Day One - Hitting the Ground Running
The Orleans Public Defenders' office is located in downtown New Orleans, on the seventh floor of an office building a few steps from the Magistrate Court and the House of Detention. The offices take up the entire floor, and quotations in gothic capital letters are the primary decorations in the public spaces: from Nietzsche ("Distrust all in whom the impulse to punish is powerful.") to Theodore Roosevelt ("Far better it is to dare mighty things, to win glorious triumphs, even though checkered by failure, than to take rank with those poor spirits who neither enjoy much nor suffer much, because they live in the gray twilight that knows not victory nor defeat.") The office is bright and spacious, with windows with 360 degree views, but there are still no nameplates on the doors. The office tower in which the defenders office is in an area where the effects of Katrina are still very visible: the views from the windows include houses that look abandoned with torn roofs. The nearby House of Detention has a rust colored stain on its doors and walls at chest-height, marking the flood water line. The House of Detention's capacity has also never recovered its capacity since Hurricane Katrina, so tents have appeared behind it to accommodate the jail population. More recent hurricanes are also making an impact:after a courthouse flooded with three inches of water last week, it was closed and other courtrooms are picking up the slack.

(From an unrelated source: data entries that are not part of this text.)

Computed values

r2SCAN meta-GGA predicts that a N-on-O substitution (N_O) (site 1 of 3) in Cd2Mn3O8 (No. 12) (1 out of 16) (remark: not the ground state; doubtful) has a net spin moment of the cell of 17 μB and a largest spin moment on one atom of 2.681 μB. DFT (PBEsol) gives a neutral vacant O site (Va_O) (4-fold site) in Sr2CrTaO6 (No. 87) (supercell of 30 atoms) (remark: not the ground state) a net spin moment of the cell of 9 μB and a largest spin moment on one atom of 2.574 μB. r2SCAN+D3(BJ) gives a Pt-on-Ag substitution (Pt_Ag) in AgNCO (No. 11) (1 out of 8) a net spin moment of the cell of 1 μB and a largest spin moment on one atom of 0.331 μB. PBEsol+SOC gives a neutral Ti vacancy (site 1 of 2) in NaLaTi2O6 (R3) (40-atom cell) a net spin moment of the cell of 3.962 μB, a largest spin moment on one atom of 0.623 μB and a largest orbital moment on one atom, in size of 0.005 μB. DFT-LDA gives Bi substituting for Pb in La2PbTiO6 (R3) (1 in 4) a net spin moment of the cell of 0.998 μB and a largest spin moment on one atom of 0.407 μB. r2SCAN+rVV10 predicts that a neutral vacant Zn site (Va_Zn) in ZnVF5 (No. 15) (supercell of 28 atoms) has a net spin moment of the cell of 6 μB and a largest spin moment on one atom of 1.235 μB. DFT (PBEsol) gives a Si-on-Al substitution (Si_Al) in Rb6AlSb3 (No. 11) (1 out of 4) (remark: doubtful) a net spin moment of the cell of 0.499 μB and a largest spin moment on one atom of 0.093 μB. DFT (PBEsol) predicts that a Cd-on-Ga substitution (Cd_Ga) in MgGa2SiN4 (No. 121) (1 out of 10) has a net spin moment of the cell of 1 μB and a largest spin moment on one atom of 0.112 μB. r2SCAN meta-GGA gives a Se-on-Br substitution (Se_Br) in Cs2SCl4Br2 (No. 139) (1 out of 8) a net spin moment of the cell of 1 μB and a largest spin moment on one atom of 0.451 μB. DFT (PBEsol) gives an Ir-on-Si substitution (Ir_Si) (4-fold site) in BaSi4O9 (No. 188) (1 out of 8) a net spin moment of the cell of 1 μB and a largest spin moment on one atom of 0.376 μB. DFT-LDA gives a Sb-on-S substitution (Sb_S) (next to 6 Sr) in Sr4PbS5 (No. 139) (1 out of 25) a net spin moment of the cell of 0.960 μB and a largest spin moment on one atom of 0.512 μB. DFT (PBEsol) predicts that a Sb-on-Te substitution (Sb_Te) in LaYO2Te (No. 107) (1 out of 5) (remark: doubtful) has a net spin moment of the cell of 0.284 μB and a largest spin moment on one atom of 0.097 μB. DFT (PBEsol) predicts that a Re-on-Si substitution (Re_Si) (site 1 of 2) in 4H-SiC (1 out of 16) (remark: doubtful) has a net spin moment of the cell of 0.128 μB and a largest spin moment on one atom of 0.090 μB. DFT (PBEsol) predicts that a Li-on-Se substitution (Li_Se) (site 2 of 2) in 3R-GaSe (1 out of 14) (remark: doubtful: the moment doesn't fit the electron count, so bands are partly filled on this k-mesh) has a net spin moment of the cell of 0.757 μB and a largest spin moment on one atom of 0.136 μB. HISS predicts that Nb substituting for Al in gamma′-Ni3Al (Pm-3m) (1 in 8) (remark: doubtful) has a net spin moment of the cell of 5.224 μB. DFT (PBEsol) gives a Ca-on-Sc substitution (Ca_Sc) in delafossite ScCuO2 (No. 166) (1 out of 7) a net spin moment of the cell of 1 μB and a largest spin moment on one atom of 0.117 μB.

Q: What does DFT-r2SCAN give for a neutral titanium monovacancy (V_Ti) (next to 5 C and 1 N) in TiNbCN (P4mm) (32-atom cell, from the pure elements)?
A: The energy of formation is 4.67 eV.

DFT results

Cu (space group Fm-3m, #225), cleavage fracture on a (111) plane decorated with Nb_Cu substitutional defects, 1 Nb per 4 primitive in-plane unit cells (planar density 4.52 × 10¹⁴ cm⁻²), electrically neutral cell, fracture plane between layers initially 2.06 Å apart by r²SCAN (remark: this method missed its lab check) => change in relaxed ideal work of fracture per Nb atom (energy at the new surface minus that in the bulk, negative if embrittling) -0.15 eV, relative change in relaxed cleavage energy compared with the pristine crystal -3.4 %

First-principles data

Be2HgZnS4 (R3m)
functional: DFT-PBEsol
remark: doubtful
static dielectric constant: 11.4

Th4N4I3Br (I4mm, No. 107)
functional: DFT-r2SCAN
static dielectric constant: 17.3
Computed values

Ba$_2$V$_2$Te$_2$O$_{11}$ (space group P2$_1$/m) by optB88-vdW => energy of formation -2.39 eV per atom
When amorphous aluminum magnesium oxynitride (Al0.54Mg0.46O0.788N0.322) is calculated with r2SCAN (remark: a learned potential made the glass), the static dielectric constant is 9.516.

When a-Nb0.58La0.42O2.08 is calculated with r2SCAN (remark: a learned potential made the glass), the static dielectric constant is 22.620.

We ran r2SCAN on Sn₂₃Ga₅.₈Hf₅.₅O₆₅.₇ glass (remark: a learned potential made the glass) and found that its static dielectric constant is 15.386.

We ran r2SCAN on amorphous Zr69Ba16Nb15 oxide (remark: a learned potential made the glass) and found that its static dielectric constant is 22.072.

We ran r2SCAN on a-Ta0.51Si0.26Ti0.23O2.25 (remark: a learned potential made the glass) and found that its static dielectric constant is 14.669.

If anything, public defenders are busy. We walked in at ten past nine (late because we couldn't find Tulane Avenue, where the office is located), and before we could get comfortable in the conference room, we were grabbed by various attorneys and given assignments. Choya went off to help a staff attorney in court with a trial (the client was acquitted!); another staff attorney grabbed Mike and took him off to do some research on the public records hearsay exception; Kathy began to research a memo on eyewitness identification; and Adam and I helped out at arraignments and bond hearings.
Adam assists OPD lawyer Matt Robnett with research.
Mike drafts a memo.
Arraignments were an opportunity to view the Louisiana criminal justice system from the very beginning of the process. Just insisde the "House of D" (the rest of the word "detention" had fallen off the entrance's sign), in the old line-up identification room, thirty defendants in neon orange shirts emblazoned "OPP" for "Orleans Parish Prison" sat in folding chairs, each one shackled to a fellow defendant at his ankles. A large flat screen television stood at the elevated space at the head of the room. Arraignments were held via webcam. At the appointed time, the judge appeared on the screen. Via the screen, he would call a name, and that person would stand, along with his shackled compatriot, and they would both shuffle to the front so the judge could see them on his screen. Both the client and the judge had a public defender on their side: one helped the clients, and the other argued for bond amounts before the judge. The webcam only had a microphone for the judge, so defendants could not hear the arguments of the prosecutor, or the responses of the public defender. The crimes I observed being arraigned ranged from marijuana possession to one case of aggravated rape (bail set at $200,000). Most were crack/cocaine possession, and the judge generally set bail at around $20,000 (of which the defendant would have to post thirteen percent, or about $2,000). I couldn't hear what the public defender was arguing, but the lack of variation in bail amounts for particular charges suggested that the individual variables, like flight risk and ties to the community, were given marginal weight by the court. In a too-classic example of the race distinctions in the criminal justice system, the only person whose case was dismissed was white. Every other defendant was black, with the exception of one latino man, and they all went back to the pen.
To summarize, the first day on the job was both an eye-opening experience, as well as a welcome opportunity for us to apply our legal training in concrete ways. Tomorrow promises to be equally exciting.